Markov Decision Process Simulator

RL Environments, Games & Applications DS practice problem on Onlearn.

Difficulty: medium.

Topics: Markov Decision Process Simulator, Transition Probability Matrix, Reward Function, Discount Factor, State-Action Tuple, Terminal Condition, Reinforcement Learning, Probability Theory, Software Engineering, Dynamic Programming, Data Structures, Markov Processes, State Space Modeling, Object-Oriented Design, Bellman Equations, Simulation Frameworks.

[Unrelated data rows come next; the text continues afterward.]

First-principles data

At the r²SCAN level, L10 PtFe shows a density of states within about 0.2 eV of the Fermi level of 0.568 states/eV per atom, a mean Fermi velocity of 5.860 10⁵ m/s, a spin polarisation near the Fermi level of -49.07 % and a largest spin moment on one atom of 3.163 μB. Measurements on PtFe (P4/mmm) find an ordered moment of 2.8 μB (for Fe, by neutron diffraction, on a bulk sample).
According to PBEsol, MoNbS₄ (P-6m2, #187) (uniaxial strain ∥ [11-20]: +1%) has a density of states within about 0.2 eV of the Fermi level of 0.432 states/eV per atom.
At the PBE level, delta-TaN (Fm-3m, #225) shows a density of states within about 0.2 eV of the Fermi level of 0.379 states/eV per atom and a mean Fermi velocity of 9.889 10⁵ m/s.
At the PBE level, AlTi₄GeC₂ (P-6m2, #187) (+2.4% biaxial strain parallel to (0001), zero out-of-plane strain) shows a density of states within about 0.2 eV of the Fermi level of 0.396 states/eV per atom, an energy relative to the unstrained cell of 16.89 meV/atom and a mean in-plane stress, positive in tension of 8.020 GPa.
At the PBE level, Sn₂GeSi (Pmm2, #25) ((001) biaxial strain, ε = +0.5%) shows a density of states within about 0.2 eV of the Fermi level of 0.051 states/eV per atom.
At the rSCAN level, ZrWMo2N4 (P2/m) shows a density of states within about 0.2 eV of the Fermi level of 0.448 states/eV per atom.
At the rSCAN level, Hg4SSeTe2 (P2/m) (remark: doubtful) shows a density of states within about 0.2 eV of the Fermi level of 0.514 states/eV per atom.
At the r²SCAN level, TiZrN₂ (R-3m, #166) shows a density of states within about 0.2 eV of the Fermi level of 0.379 states/eV per atom.
According to PBEsol, Al₂Zr₂HfN₅ (R-3m, #166) (cell parameters taken from HfZr₂V₂N₅) has a density of states within about 0.2 eV of the Fermi level of 0.237 states/eV per atom.
At the rSCAN level, Ni₂Fe₃ (Fmmm, #69) ((001) biaxial strain, ε = -0.5%) shows a density of states within about 0.2 eV of the Fermi level of 0.732 states/eV per atom, a spin polarisation near the Fermi level of -63.37 % and a largest spin moment on one atom of 2.745 μB. In the lab, unstrained Fe0.6Ni0.4 (alloy, Fm-3m) shows an ordered moment of 2.44 μB (polycrystal, for Fe, 298 K, disordered, neutron scattering).
According to PBE, NaLiNb2Se6 (R32) (at 3 GPa) has a density of states within about 0.2 eV of the Fermi level of 0.197 states/eV per atom.
At the TPSS level, Pd5NiGe3 (Amm2) (-2.4% biaxial strain in the (001) plane) shows a density of states within about 0.2 eV of the Fermi level of 0.237 states/eV per atom, an energy relative to the unstrained cell of 9.733 meV/atom and a mean in-plane stress, positive in tension of -4.487 GPa.
At the PBEsol level, In2PBi (R3m) (-1.6% uniaxial strain along [11-20]) shows a density of states within about 0.2 eV of the Fermi level of 0.168 states/eV per atom, a mean Fermi velocity of 3.993 10⁵ m/s, an energy relative to the unstrained cell of 0.966 meV/atom and a uniaxial stress, positive in tension of -0.633 GPa.
At the r²SCAN level, Ti₂LaNaSe₆ (P4/mmm, #123) shows a density of states within about 0.2 eV of the Fermi level of 0.252 states/eV per atom.
At the PBEsol level, AgRhBaAs₂ (I-4m2, #119) ((001) biaxial strain, ε = +1.5%) shows a density of states within about 0.2 eV of the Fermi level of 0.597 states/eV per atom, an energy relative to the unstrained cell of 2.331 meV/atom and a mean in-plane stress, positive in tension of 1.154 GPa.
According to PBEsol, VMg₄N₄ (P-43m, #215) ((110) biaxial strain, ε = -2.4%) has a density of states within about 0.2 eV of the Fermi level of 0.328 states/eV per atom, a spin polarisation near the Fermi level of 97.97 %, a largest spin moment on one atom of 0.945 μB, an energy relative to the unstrained cell of 11.76 meV/atom and a mean in-plane stress, positive in tension of -6.506 GPa.
At the PBE level, WC-type NbN (P-6m2) (+1% uniaxial strain along [0001]) shows a density of states within about 0.2 eV of the Fermi level of 0.106 states/eV per atom, an energy relative to the unstrained cell of 2.293 meV/atom and a uniaxial stress, positive in tension of 6.809 GPa.
According to LAK, PdAuAg6 (P4/mmm) (-2.4% biaxial strain in the (001) plane, other dimensions held) has a density of states within about 0.2 eV of the Fermi level of 0.223 states/eV per atom.
According to PBE, a free-standing 2D crystal of AlGaMnS₄ (+4.5% in-plane uniaxial strain perpendicular to the shortest lattice vector, other dimensions fixed) has a density of states within about 0.2 eV of the Fermi level of 0.239 states/eV per atom, a spin polarisation near the Fermi level of 21.19 %, a largest spin moment on one atom of 3.925 μB, an energy relative to the unstrained cell of 8.772 meV/atom and a uniaxial stress, positive in tension of 3.806 N/m.
According to PBE, a free-standing 2D crystal of GaSb (remark: doubtful) has a density of states within about 0.2 eV of the Fermi level of 0.194 states/eV per atom.
According to r²SCAN, a free-standing 2D crystal of IrO₂ has a density of states within about 0.2 eV of the Fermi level of 0.845 states/eV per atom.
At the LAK level, Ru₂CaBaO₆ (P4/mmm, #123) (at 10 GPa) shows a density of states within about 0.2 eV of the Fermi level of 0.231 states/eV per atom, a spin polarisation near the Fermi level of -70.63 % and a largest spin moment on one atom of 1.476 μB.
At the LDA level, NiPd₂Co (P3m1, #156) shows a density of states within about 0.2 eV of the Fermi level of 1.250 states/eV per atom, a mean Fermi velocity of 2.787 10⁵ m/s, a spin polarisation near the Fermi level of -67.51 % and a largest spin moment on one atom of 1.862 μB.
At the PBE level, InCuAu (Cmcm, #63) ((001) biaxial strain, ε = -2%) shows a density of states within about 0.2 eV of the Fermi level of 0.274 states/eV per atom, an energy relative to the unstrained cell of 5.954 meV/atom and a mean in-plane stress, positive in tension of -2.638 GPa.
According to LDA, NiNbSi (F-43m, #216) has a density of states within about 0.2 eV of the Fermi level of 0.919 states/eV per atom, a mean Fermi velocity of 3.176 10⁵ m/s, a shear modulus (Hill average) of 83.02 GPa, a Young's modulus (Hill average) of 219.9 GPa, an elastic constant C11 of 314.2 GPa and an elastic constant C12 of 155.8 GPa.
According to PBEsol, TiNb (Pm-3m, #221) has a density of states within about 0.2 eV of the Fermi level of 1.957 states/eV per atom, a mean Fermi velocity of 3.921 10⁵ m/s, a shear modulus (Hill average) of 9.00 GPa, a Young's modulus (Hill average) of 26.45 GPa, an elastic constant C11 of 174.3 GPa and an elastic constant C12 of 132.4 GPa. In the lab, Ti0.5Nb0.5 (alloy, β, Im-3m) shows a Young's modulus of 85 GPa (polycrystal, annealed 800 C, water quenched).
According to PBE, SnGe (R-3m, #166) has a density of states within about 0.2 eV of the Fermi level of 0.058 states/eV per atom.
According to revPBE+D3(BJ), Ga₂InN₂As (P3m1, #156) has a density of states within about 0.2 eV of the Fermi level of 0.110 states/eV per atom.
According to WC, AlPdCuAg (F-43m, #216) has a density of states within about 0.2 eV of the Fermi level of 0.324 states/eV per atom and a mean Fermi velocity of 10.81 10⁵ m/s.
According to PBEsol, ScSb₂S₄I (P4/mmm, #123) has a density of states within about 0.2 eV of the Fermi level of 0.216 states/eV per atom.
According to PBEsol, Nb₂TaHfC₄ (P-6m2, #187) (uniaxial strain ∥ [0001]: -0.75%) has a density of states within about 0.2 eV of the Fermi level of 0.315 states/eV per atom.
At the PBE level, α-Ta (at 6 GPa) shows a density of states within about 0.2 eV of the Fermi level of 1.307 states/eV per atom and a mean Fermi velocity of 6.087 10⁵ m/s.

Implement a function simulate mdp that simulates episodes through a Markov Decision Process (MDP) and computes the discounted return for each episode. Given the full specification of an MDP and a stochastic policy, your function should generate trajectories by sampling actions from the policy and sampling next states from the transition probabilities, accumulating the discounted return along the way. Parameters: P: A numpy array of shape (n states, n actions, n states) representing transition probabilities. P[s, a, s'] is the probability of transitioning to state s' from state s when action a is taken. R: A numpy array of shape (n states, n actions, n states) representing rewards. R[s, a, s'] is the immediate reward for the transition (s, a, s'). policy: A numpy array of shape (n states, n actions) representing a stochastic policy. policy[s, a] is the probability of selecting action a in state s. start state: An integer specifying the initial state for each episode. terminal states: A list of integers indicating which states are terminal. When the agent enters a terminal state, the episode ends immediately (no further actions are taken). gamma: A float, the discount factor (between 0 and 1 inclusive). num episodes: An integer, the number of episodes to simulate. max steps: An integer, the maximum number of steps per episode (to prevent infinite loops in non terminating MDPs). seed: An integer random seed for reproducibility. Returns: A tuple (episode returns, average return) where episode returns is a list of floats (discounted return per episode, each rounded to 4 decimal places) and average return is the mean of the episode returns, rounded to 4 decimal places. Set the random seed using np.random.seed(seed) once at the beginning. Use np.random.choice for all sampling.